Last month Powell said he wanted to be “certain” that a temporary tariff-driven rise in prices “does not become an ongoing inflation problem.” A still-solid labour market frees the Fed to do that.

“When are policymakers ever certain about anything?” said Derek Tang, an economist at forecasting firm LHMeyer. “Certain seems like a high threshold, and it points to them prioritising inflation.”

The situation could change quickly if the labour market starts to deteriorate, Tang said, forcing the Fed to weigh the need to achieve low inflation against its obligation to aim for full employment. For now, though, LHMeyer economists expect no rate cuts at all this year.

Fed independence

Most economists expect the Fed to ease in 2025, though many don’t think there is enough evidence of labour market weakness to justify a response until the summer.

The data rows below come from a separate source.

Surrogate-model predictions for possibly hypothetical materials:

When amorphous Sb21Al13Se66 is calculated with ML-r2SCAN+rVV10 (remark: a learned potential made the glass), the formation energy is -0.35 eV atom⁻¹. We ran ML-r2SCAN+rVV10 on a-ZnO–In2O3 (76.5 mol% ZnO, 23.5 mol% In2O3) (remark: a learned potential made the glass) and found that its formation energy is -1.63 eV atom⁻¹. We ran ML-r2SCAN+rVV10 on a-Sn29In11Ge60 (at.%) (remark: a learned potential made the glass) and found that its formation energy is 0.16 eV atom⁻¹. We ran ML-r2SCAN+rVV10 on a-(HfO2)0.608(Al2O3)0.129(ZrO2)0.222(Sc2O3)0.041 (remark: a learned potential made the glass) and found that its formation energy is -3.62 eV atom⁻¹. We ran ML-r2SCAN+rVV10 on a-Sb5Se47S48 (at.%) (remark: a learned potential made the glass) and found that its formation energy is 0.10 eV atom⁻¹. When amorphous Si11As23Se44Te22 is calculated with ML-r2SCAN+rVV10 (remark: a learned potential made the glass), the formation energy is -0.09 eV atom⁻¹. We ran ML-r2SCAN+rVV10 on amorphous Si54Zr39Fe7 oxynitride with 24% N (remark: a learned potential made the glass) and found that its formation energy is -2.67 eV atom⁻¹. When a-(B2O3)0.29(ZnO)0.4(SiO2)0.31 is calculated with ML-r2SCAN+rVV10 (remark: a learned potential made the glass), the formation energy is -2.40 eV atom⁻¹. We ran ML-r2SCAN+rVV10 on a-Ge50Sb12Te38 (at.%) (remark: a learned potential made the glass) and found that its formation energy is 0.09 eV atom⁻¹. We ran ML-r2SCAN+rVV10 on a-Ge42Si39Te19 (at.%) (remark: a learned potential made the glass) and found that its formation energy is 0.15 eV atom⁻¹. We ran ML-DFT-r2SCAN on Fe73Co9P18 metallic glass (at.%) (remark: a learned potential made the glass) and found that its formation energy is -0.09 eV atom⁻¹. When a-Zr0.58La0.42O0.768N0.681 is calculated with ML-r2SCAN+rVV10 (remark: a learned potential made the glass), the formation energy is -2.70 eV atom⁻¹. When a-Y24Ge44Te32 (at.%) is calculated with ML-r2SCAN+rVV10 (remark: a learned potential made the glass), the formation energy is -0.49 eV atom⁻¹. We ran ML-r2SCAN+rVV10 on a-Mo55F45 (at.%, ρ = 1.872 g/cm³) (remark: a learned potential made the glass) and found that its formation energy is -1.00 eV atom⁻¹. When a-Si0.47Ca0.42Y0.11O0.654N0.58 is calculated with ML-r2SCAN+rVV10 (remark: a learned potential made the glass), the formation energy is -2.37 eV atom⁻¹. We ran ML-r2SCAN+rVV10 on a-(TiO2)0.883(Nb2O5)0.117 (remark: a learned potential made the glass) and found that its formation energy is -3.19 eV atom⁻¹. When a-Si48C34N18 (ρ = 2.248 g/cm³) is calculated with ML-r2SCAN+rVV10 (remark: a learned potential made the glass), the formation energy is -0.01 eV atom⁻¹. When a-(TeO2)0.851(Ta2O5)0.149 is calculated with ML-r2SCAN+rVV10 (remark: a learned potential made the glass), the formation energy is -1.65 eV atom⁻¹. We ran ML-r2SCAN+rVV10 on a-(In2O3)0.325(Ga2O3)0.301(TiO2)0.374 (remark: a learned potential made the glass) and found that its formation energy is -2.24 eV atom⁻¹. When a-Ni57Si40P3 (at.%) is calculated with ML-DFT-r2SCAN (remark: a learned potential made the glass), the formation energy is -0.37 eV atom⁻¹. When a-Ge11Te15S74 (at.%) is calculated with ML-r2SCAN+rVV10 (remark: a learned potential made the glass), the formation energy is 0.00 eV atom⁻¹. We ran ML-r2SCAN+rVV10 on amorphous Sn72Zr22Zn6 oxide (remark: a learned potential made the glass) and found that its formation energy is -2.15 eV atom⁻¹. When amorphous Ga4Se74S22 is calculated with ML-r2SCAN+rVV10 (remark: a learned potential made the glass), the formation energy is 0.05 eV atom⁻¹. When Co58W10B32 metallic glass (at.%) is calculated with ML-DFT-r2SCAN (remark: a learned potential made the glass), the formation energy is 0.00 eV atom⁻¹.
# Properties predicted by machine learning

Calculations on NbOsSe₄ (2L) with ML-r2SCAN+rVV10 (remark: this method failed a lab check) yield a work of separation of 0.366 J/m².
Calculations on Nb₃CrSe₈ (2L) with ML-r2SCAN+rVV10 (remark: this method failed a lab check) yield a work of separation of 0.358 J/m².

ML estimates for materials that may not exist:

Within ML-DFT-r2SCAN, SiTiON glass (31.7 at.% Si, 5.2 at.% Ti, 41.6 at.% O and 21.5 at.% N) (remark: a learned potential made the glass) is found to have a formation energy of -2.21 eV/atom.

Predictions of a model fitted to DFT for known or invented materials (not first-principles results)

ML-r2SCAN+rVV10 run on a-Te0.66Se0.13Si0.11As0.1 (remark: a learned potential made the glass) finished: mean bond length = 2.626 Å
Learned estimates of DFT results for possibly hypothetical materials

## amorphous Hf73Ca21Mg6 oxide
ML-r²SCAN results
remark: a learned potential made the glass
εs: 17.4

## amorphous Ti43Ta43La14 oxide
ML-r²SCAN results
remark: a learned potential made the glass
εs: 24.0

## amorphous La22.5Al19.2O49.5N8.7
ML-r²SCAN results
remark: a learned potential made the glass
εs: 19.1

## amorphous Ta14.5Si10.5Hf5.9O69.1
ML-r²SCAN results
remark: a learned potential made the glass
εs: 11.0

## amorphous Hf21.4Al11.9Ta1.8O65
ML-r²SCAN results
remark: a learned potential made the glass
εs: 15.9

## amorphous Zr81Ta12Si7 oxynitride with 59% N
ML-r²SCAN results
remark: a learned potential made the glass
εs: 28.7

## amorphous Zn40W28Ge18Si14 oxide
ML-r²SCAN results
remark: a learned potential made the glass
εs: 9.2

## amorphous Al50Si27Ca23 oxide
ML-r²SCAN results
remark: a learned potential made the glass
εs: 7.9

## amorphous Si20.8La8.3Ti4.2Zr1.4O65.3
ML-r²SCAN results
remark: a learned potential made the glass
εs: 10.3

## amorphous Y15.8Si12.2Ti5.8Hf2.2O64
ML-r²SCAN results
remark: a learned potential made the glass
εs: 13.9

## amorphous Mo87La13 oxide
ML-r²SCAN results
remark: a learned potential made the glass
εs: 13.4

## amorphous germanium-silicon-selenium (4 at.% Ge, 16 at.% Si and 80 at.% Se)
ML-r²SCAN results
remark: a learned potential made the glass
εs: 6.72

## amorphous Ga57Sn35In8 oxide
ML-r²SCAN results
remark: a learned potential made the glass
εs: 13.2

## amorphous Ge30S51Te19
ML-r²SCAN results
remark: a learned potential made the glass
εs: 8.8

## amorphous Si31.4Ca3.9O60.8N3.9
ML-r²SCAN results
remark: a learned potential made the glass
εs: 5.08

## amorphous Sr14.9Si14.1Ca6.2B6.2O58.6
ML-r²SCAN results
remark: a learned potential made the glass
εs: 9.1

## amorphous La40Zr40Cr20 oxide
ML-r²SCAN results
remark: a learned potential made the glass
εs: 21.8

## amorphous gallium-indium-arsenic-sulfur (33 at.% Ga, 22 at.% In, 9 at.% As and 36 at.% S)
ML-r²SCAN results
remark: a learned potential made the glass
εs: 18.1

## amorphous Zr17.6Ca10.3Si8.8O63.2
ML-r²SCAN results
remark: a learned potential made the glass
εs: 14.8

## amorphous Si49H51 at 1.881 g/cm³
ML-r²SCAN results
remark: a learned potential made the glass
εs: 9.2

## amorphous Si26.5Al8.8B4.8O32.9N27
ML-r²SCAN results
remark: a learned potential made the glass
εs: 6.54

## amorphous P17.3Sr11.4Si3.5La2.4O65.3
ML-r²SCAN results
remark: a learned potential made the glass
εs: 8.3

## amorphous Si16.7Zn8.6Mg7.4W4.5O62.8
ML-r²SCAN results
remark: a learned potential made the glass
εs: 7.44

## amorphous germanium-sulfur (29 at.% Ge and 71 at.% S)
ML-r²SCAN results
remark: a learned potential made the glass
εs: 5.59

## amorphous germanium-antimony-selenium (32 at.% Ge, 11 at.% Sb and 57 at.% Se)
ML-r²SCAN results
remark: a learned potential made the glass
εs: 17.2

## amorphous Ni81Hf7In7Sr5 oxynitride with 11% N
ML-r²SCAN results
remark: a learned potential made the glass
εs: 14.1

## amorphous Sc29.2B8.3Na4.2O58.3
ML-r²SCAN results
remark: a learned potential made the glass
εs: 15.0

## amorphous La18.3Hf9.9Al9.9O62
ML-r²SCAN results
remark: a learned potential made the glass
εs: 19.7

## amorphous Zn22N52H20C6 at 2.278 g/cm³
ML-r²SCAN results
remark: a learned potential made the glass
εs: 9.6

## amorphous Si0.795B0.064N0.141:H (22 at.% H, density 1.971 g/cm³)
ML-r²SCAN results
remark: a learned potential made the glass
εs: 11.7

## amorphous Nb22.9Si9.8O48.5N18.9
ML-r²SCAN results
remark: a learned potential made the glass
εs: 18.5

## amorphous Hf43W35Co22 oxide
ML-r²SCAN results
remark: a learned potential made the glass
εs: 13.4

Values estimated by a neural network

ML-r2SCAN+rVV10 run on hexagonal SrPd₅(0001) on top of orthorhombic TcP₃(100) (remark: this method failed a lab check) finished: work of separation = 3.18 J/m²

After the release of the April jobs report, Barclays economists said they believe the Fed won’t reduce borrowing costs until July, a time frame that allows for more clarity on tariffs and a Republican-backed tax-cut bill.

Financial market bets also shifted to favor a July start to rate cuts, with two additional moves during the course of the year.

“The Fed’s in a tough spot,” said Nancy Vanden Houten, senior economist at Oxford Economics, adding that the Oxford team expected “real weakness” in the months ahead and that the central bank could be faced with the prospect of higher inflation and inflation expectations getting out of control.

Vanden Houten and her colleagues believe it will be December before the Fed cuts rates.

“It looks like they are furthest away from achieving their goal on inflation, so as long as the labor market hangs in there we think they are going to sit tight,” she said.

Fed Governor Christopher Waller, whose remarks in the past have foreshadowed Fed actions, offered a map to Fed decision-making that laid out two options – gradual rate cuts later in the year should tariffs get knocked down to a lower level, and more aggressive rate cuts should they stay high.

A key factor will be the pace of change in the unemployment rate: if it rises by more than one-tenth of a percentage point in any given month, Waller said, that would be a trigger for the Fed to move sooner and bigger. In his view any impact from tariffs on inflation would likely only be temporary.

Powell is unlikely to be so specific this week about the plans of the policy-setting Federal Open Market Committee, economists said.

“We expect the main message from Chair Powell’s press conference to be that the Committee is well positioned to wait for greater clarity before making any changes to policy,” wrote Michael Feroli, chief U.S. economist at J.P. Morgan.

That patience is unlikely to be viewed as a virtue inside the White House. The Fed’s decision to hold rates steady has not gone over well with Trump, who continues to press for lower borrowing costs.

“NO INFLATION, THE FED SHOULD LOWER ITS RATE!!!” Trump said Friday on his Truth Social media platform after the release of the monthly payrolls report.

The most recent readings of inflation have indeed been benign, but Fed officials and private economists expect it to begin climbing again due to price increases instigated by Trump’s tariffs.

The U.S. president, after a number of threatening rumblings about removing Powell, has said he has no intention of firing the Fed chief, whose tenure at the helm of the central bank ends in about a year, and Powell maintains that doing so would not be legally permissible. A pair of cases now before the U.S. Supreme Court will test whether Trump has the authority to fire Fed officials.